You also mentioned that the CEL light was still on but you saw that the sensor went to closed loop. Did the light eventually go out as well? If not, it's possible that the code has not truly cleared. The emission system/computer may started working properly (closed loop) but it didn't actually clear the error. Because I don't use your particular software I don't know how it handles error and if it keeps them "stored" until you actually clear them. There are some software packages that keep the old info so you can "track" what got done. Is it possible it's just telling you that in your history you had a P0155 and that now the new error is P0140.
Do you know if there are other codes stored that you might not be aware of.
Actual description of P0140 is
P0140 Technical Definition: ​​​Oxygen Sensor Circuit No Activity Detected (Bank 1 Sensor 2)
P0140 Meaning: Downstream oxygen sensor is not working properly
Most common cause: ​Faulty downstream oxygen sensor or wiring​.
very specifically: The engine code P0140 is stored in memory when the Electronic Control Unit (ECU) senses poor to no activity in the oxygen sensor corresponding to engine bank #1 (the bank of cylinders where cylinder #1 is located). The sensor 2 tag indicates the post-catalytic converter O2 sensor.
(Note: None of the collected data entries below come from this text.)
Y -4.385 3.101 18.255
O -8.694 7.563 18.334
O 0.473 7.563 18.334
O -11.228 9.908 18.342
O -2.061 9.908 18.342
Y -7.441 11.743 18.255
O -6.584 9.582 18.415
O 2.583 9.582 18.415
Y -1.329 1.361 18.498
Y -7.441 5.683 18.498
Y 1.726 5.683 18.498
Y -4.385 10.004 18.498
O -4.05 7.79 18.58
O 5.117 7.79 18.58
O -2.194 3.52 18.653
O -5.25 5.128 18.662
Y -10.893 7.703 18.741
Y -1.726 7.703 18.741
O -5.25 12.163 18.653
O -8.306 13.77 18.662
O 0.828 4.326 20.026
Y -7.864 8.788 20.115
Y 1.328 8.781 20.147
O -8.465 11.025 20.085
O -2.138 12.949 20.096
O 0.757 11.051 20.166
Y 1.519 2.156 20.342
O -2.329 6.154 20.309
Y 4.585 6.487 20.342
O -5.385 14.796 20.282
Y -4.576 6.498 20.388
O 2.336 6.82 20.42
Y -1.522 10.764 20.405
O -6.849 6.796 20.485
O -0.765 1.92 20.603
Y -1.33 4.179 20.605
O -10.063 8.649 20.64
O -3.763 10.568 20.576
Y -4.351 12.821 20.566
O -0.85 8.623 20.678
Y -7.41 5.248 22.024
Y 1.741 5.272 21.971
O -6.942 9.475 22.01
O -3.876 7.814 22.109
O 5.161 7.85 22.111
O -8.184 13.826 22.096
O -5.144 5.227 22.207
O 2.116 9.463 22.2
Y -7.81 11.631 22.187
Y 1.345 11.649 22.247
O 2.093 3.077 22.312
Y -1.718 7.245 22.324
O -5.596 12.044 22.271
Y -4.813 15.919 22.271
O -2.573 3.388 22.375
O -0.448 5.349 22.431
O -0.915 11.713 22.439
O -3.465 14.084 22.389
Y -1.722 1.253 22.508
Y -4.733 9.849 22.522
O -9.8 8.596 23.543
O 2.098 6.593 23.672
O -0.756 8.756 23.652
O -0.366 2.304 23.803
Y 4.345 6.605 23.761
O -3.388 11.082 23.753
Y -4.677 6.685 23.922
Y -4.554 12.993 23.91
O -5.782 14.734 23.913
O -2.646 6.048 24.024
Y -7.594 8.769 24.005
Y -1.41 4.278 24.054
Y 1.379 8.538 24.088
Y -10.421 10.552 24.108
O -7.045 6.271 24.243
O -8.201 10.852 24.17
O -5.449 8.669 24.259
Y -1.4 10.669 24.327
O 3.675 8.781 24.538
O 0.985 10.939 24.46
As -7.147 5.88 26.077
As 1.341 11.704 26.108
As -0.476 6.303 26.34
As -3.025 8.727 26.331
As 3.669 9.066 26.329
As 1.071 3.261 26.555
As -8.961 8.923 26.618
As -4.654 11.846 26.564
As -7.013 14.562 26.554
Ni -0.659 12.425 27.13
Ni -2.807 2.521 27.245
Ni -5.083 5.595 27.295
Ni -0.947 4.251 27.43
Ni -2.611 6.615 27.424
Ni -8.904 6.721 27.436
Ni -6.786 7.971 27.42
Ni -0.922 8.401 27.396
Ni 1.502 9.464 27.371
Ni -2.629 10.815 27.446
Ni 3.225 7.023 27.497
Ni 5.441 8.116 27.502
Ni -4.866 9.744 27.534
Ni -10.973 9.751 27.541
Ni -4.894 13.992 27.546
Ni 1.327 5.284 27.611
Ni -8.988 11.173 27.573
Ni -6.767 12.41 27.574
As -0.773 1.889 28.326
As -3.105 4.569 28.321
As -4.667 7.567 28.33
As -6.991 10.198 28.327
As -0.483 10.449 28.309
As -2.775 13.116 28.277
As 1.098 7.446 28.374
As -8.783 13.39 28.351
As -4.743 16.184 28.38
As -5.907 4.617 29.331
As -1.769 7.512 29.449
As 2.359 10.398 29.403
As 0.187 4.58 29.505
As -7.869 7.434 29.461
As 4.346 7.535 29.504
As -3.769 10.386 29.497
As -5.832 13.242 29.545
As -9.923 10.403 29.55
Ni -1.817 5.351 30.44
Ni 0.256 2.443 30.512
Ni -3.847 3.918 30.49
Ni 2.287 3.926 30.491
Ni -5.83 6.753 30.465
Ni 0.251 6.771 30.528
Ni -9.91 8.205 30.505
Ni -3.807 8.221 30.517
Ni 2.288 8.234 30.482
Ni -7.876 9.625 30.493
Ni -1.748 9.654 30.48
Ni 4.337 9.673 30.528
Ni -5.839 11.075 30.489
Ni 0.287 11.092 30.462
Ni -3.789 12.539 30.496
Ni -7.882 13.987 30.521
Ni -1.772 13.964 30.534
Ni -5.843 15.427 30.512
As -1.773 3.174 31.544
As -3.811 6.055 31.544
As 2.301 6.055 31.544
As -11.959 8.936 31.544
As -5.848 8.936 31.544
As 0.264 8.936 31.544
As -7.885 11.817 31.544
As -1.773 11.817 31.544
As -3.811 14.698 31.544
As 1.283 3.175 32.554
As -6.866 6.055 32.554
As -0.754 6.055 32.554
As -8.903 8.936 32.554
As -2.792 8.936 32.554
As 3.32 8.936 32.554
As -4.829 11.817 32.554
As 1.283 11.817 32.554
As -6.866 14.698 32.554
Ni -2.797 2.452 33.611
Ni -0.749 3.897 33.613
Ni -4.834 5.333 33.611
Ni 1.277 5.333 33.611
Ni -8.897 6.778 33.613
Ni -2.786 6.778 33.613
Ni 3.325 6.778 33.613
Ni -6.872 8.214 33.611
Ni -0.76 8.214 33.611
Ni 5.351 8.214 33.611
Ni -10.934 9.659 33.613
Ni -4.823 9.659 33.613
Ni 1.288 9.659 33.613
Ni -8.909 11.095 33.611
Ni -2.797 11.095 33.611
Ni -6.86 12.54 33.613
Ni -0.749 12.54 33.613
Ni -4.834 13.976 33.611
As -0.755 1.734 34.611
As -2.792 4.614 34.611
As -4.829 7.495 34.611
As 1.282 7.495 34.611
As -6.866 10.376 34.611
As -0.755 10.376 34.611
As -8.903 13.257 34.611
As -2.792 13.257 34.611
As -4.829 16.138 34.611
As -5.85 4.615 35.763
As 0.262 4.615 35.763
As -7.887 7.496 35.763
As -1.775 7.496 35.763
As 4.336 7.496 35.763
As -9.924 10.377 35.763
As -3.812 10.377 35.763
As 2.299 10.377 35.763
As -5.85 13.258 35.763
Ni 0.23 2.431 36.606
Ni -3.782 3.917 36.602
Ni 2.329 3.917 36.602
Ni -1.808 5.312 36.606
Ni -5.819 6.798 36.602
Ni 0.292 6.798 36.602
Ni -9.956 8.193 36.606
Ni -3.845 8.193 36.606
Ni 2.267 8.193 36.606
Ni -7.856 9.679 36.602
Ni -1.745 9.679 36.602
Ni 4.367 9.679 36.602
Ni -5.882 11.074 36.606
Ni 0.23 11.074 36.606
Ni -3.782 12.56 36.602
Ni -7.919 13.955 36.606
Ni -1.808 13.955 36.606
Ni -5.819 15.441 36.602
As -1.778 3.172 37.69
As -3.815 6.053 37.69
As 2.297 6.053 37.69
As -11.963 8.934 37.69
As -5.852 8.934 37.69
As 0.259 8.934 37.69
As -7.889 11.815 37.69
As -1.778 11.815 37.69
As -3.815 14.696 37.69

Explained as Driver side sensor, may be tracking properly (opening and closing) but the computer is not seeing a change on the down stream sensor (after cat) and since you don't have a dual exhaust this will be the same sensor. (behind the cat) as would be used by the sensor on the passenger side as well.
Cause can be bad sensor, (behind cat) bad wiring, and a bunch of other things as well (maf, etc)
Like I mentioned earlier. Changing the bad sensor (preheater actually) you probably no longer have a "lazy sensor" over there. This may now expose all the other sensors so that the computer now sees them as slow or lazy and thus change the code.
Again, I personally would clear all the codes, and then try completing a full drive cycle. See what you come up with. Remember that the computer is "learning" and trying to adjust to what's in your vehicle along with your "driving habits" and environment. If you only changed one part of the system which affects all the other parts of the system and don't re-learn their relationship to each other, you may be getting false readings. I suspect more however that your new sensor is responding the way it is supposed to, and now relative to your nice new snappy sensor, all the other sensors seem very slow to the computer. Possibly that the computer is using old data stored from the old sensors.